Ever since The Full Monty exposed American audiences to the tale of unemployed working-class Brits who redeemed their lives by showing off their naughty bits, there's been a market here for feel-good English comedies with just a pinch of wholesome cheekiness. The same producers who brought us Calendar Girls, about a group of Yorkshire women "of a certain age" who pose for a nude calendar, now unveil Kinky Boots, inspired by the true story of a failing Northampton shoe factory's immersion into the world of London drag performers. It's cheerful, predictable and far from edgy, but buoyed by a likable cast and a standout performance by the versatile Chiwetel Ejiofor.

Aussie actor Joel Edgerton (Ned Kelly) plays Charlie Price, an ambitious young man who dreams of a career in marketing but finds himself saddled with the family shoe business after the death of his father. Charlie discovers that the factory, which has always prided itself on its craftsmanship, is on the cusp of bankruptcy and that he has no choice but to enforce drastic layoffs. Or does he? One feisty employee, Lauren (Sarah-Jane Potts), suggests the launch of a new product line, a niche beyond the factory's tradition of sturdy men's shoes.

Charlie finds his inspiration during a visit to London, when he attempts to rescue a tall black woman from harassers. That woman turns out to be a man named Simon (Ejiofor), who stars as a chanteuse named Lola in a London drag club. Charlie soon has the revelation that Lola's gaudy high-heeled boots aren't designed for a man's foot, and that there may actually be a market for well-crafted costume boots for drag performers. Though that would seem an especially limited niche, Charlie sets about designing a new line of "kinky boots," with guidance from his unlikely new associate, Lola.

Needless to say, the script by Tim Firth (Calendar Girls) and Geoff Deane finds easy opportunities for cross-cultural comedy when Lola shows up at the Northampton factory in full attention-grabbing drag.
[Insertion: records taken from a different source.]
formula  symmetry  case  method  remark  result
triclinic BaRaSc<sub>2</sub>Cu<sub>2</sub>S<sub>6</sub>  P-1, no. 2  antisite Cu on the Ra sublattice  ML-r²SCAN with HSE06 band edges  further charges may be stable  (0/1-) thermodynamic transition level above the valence band edge 0.1 eV
tetragonal vanadium digermanide  I4/mcm, no. 140  neutral vacancy on the Ge sublattice, Ge-rich  ML-r²SCAN  -  defect formation enthalpy ΔH<sub>f</sub> 1.4 eV
orthorhombic SrSnS<sub>3</sub>  Pnma, no. 62  Sm substituting for Sr  ML-r²SCAN with HSE06 band edges  further charges may be stable; 4f levels left out  (1+/0) thermodynamic transition level above the valence band edge 1.6 eV
monoclinic Hf<sub>3</sub>Zn<sub>2</sub>In<sub>4</sub>  C2/m, no. 12  -  ML-r²SCAN  -  formation enthalpy -0.2 eV atom⁻¹
(011) orthorhombic SrHfSnS<sub>5</sub> surface  Imma, no. 74  from the bulk band edges  ML-HSE  -  VBM depth below vacuum 6.3 eV
rhombohedral Ca<sub>2</sub>VAl<sub>9</sub>  R-3m, no. 166  -  ML-r²SCAN  -  bare plasma frequency ω<sub>pl</sub> 3.1 eV
Al (111) contact to 1L SnO  -  -  ML-r²SCAN+rVV10 with HSE06 band edges  this method failed a lab check  Schottky barrier height for electrons 1.6 eV
Li4Ga20TeS31  Pmn21  -  ML-DD-r²SCANH with spin-orbit coupling  -  estimated band gap E<sub>g</sub> 3.5 eV
monoclinic K<sub>2</sub>NaUBr<sub>6</sub>  P2<sub>1</sub>/c, no. 14  -  ML-r²SCAN+U+rVV10  -  estimated band gap E<sub>g</sub> 2.6 eV
tetragonal Ba<sub>3</sub>Mo<sub>4</sub>O<sub>12</sub>  P-4m2, no. 115  neutral vacancy on the Ba sublattice, Ba-rich  ML-r²SCAN  -  defect formation enthalpy ΔH<sub>f</sub> 5.2 eV
ZnCd8HgTe10  R3m  -  ML-r²SCAN  -  mean κ<sub>lat</sub> at 300 K with no phonon–isotope scattering (r2SCAN phonon BTE) 1.8 W/(m K)
trigonal CrSiSe<sub>3</sub>  P-31m, no. 162  at 300 K  ML-r²SCAN+rVV10  -  k<sub>L</sub> (no isotope scattering) 18 W/(m K)
cubic MgCo<sub>3</sub>C  Pm-3m, no. 221  neutral vacancy on the C sublattice, C-rich  ML-r²SCAN  -  defect formation enthalpy ΔH<sub>f</sub> 0.5 eV
bcc Na (110) on a cubic CaS (100) substrate, coincidence cell 2  -  -  ML-r²SCAN+rVV10 with HSE06 band edges  this method failed a lab check  Schottky barrier height for electrons 0.4 eV
V5Si3  C2/m  (11-1) surface  ML-r²SCAN  -  vacuum work function 4.1 eV
monoclinic Mg<sub>2</sub>TaPd<sub>8</sub>  C2/m, no. 12  -  ML-r²SCAN  -  formation enthalpy -0.5 eV atom⁻¹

There's particular tension between Lola and homophobic worker Don (Nick Frost of Shaun of the Dead), which climaxes in an arm-wrestling contest and some lessons on what it really means to be a man. Charlie's project, meanwhile, is frowned upon by his upscale fiancée Nicola (Jemima Rooper), who has some calculating plans of her own for the old factory. Growing friction between Charlie and Lola also jeopardizes their grand scheme to win publicity for the new line of boots at a Milan fashion show.

On the surface, Kinky Boots means well with its scenes of Midlands factory employees accepting and working alongside the diva-like Lola. But the film shies away from any real analysis of who Lola/Simon is. An opening flashback reveals a young boy who enjoys dressing as a girl being rejected by a stern father, and Lola at one point confesses, "Put on a frock and I can sing 'Stand by Your Man' in front of 500 strangers. Put on a pair of jeans and I can't even say hello." Clearly, drag empowers the fabulous Lola, but the movie is too timid to explore her true desires, sexuality and gender identity.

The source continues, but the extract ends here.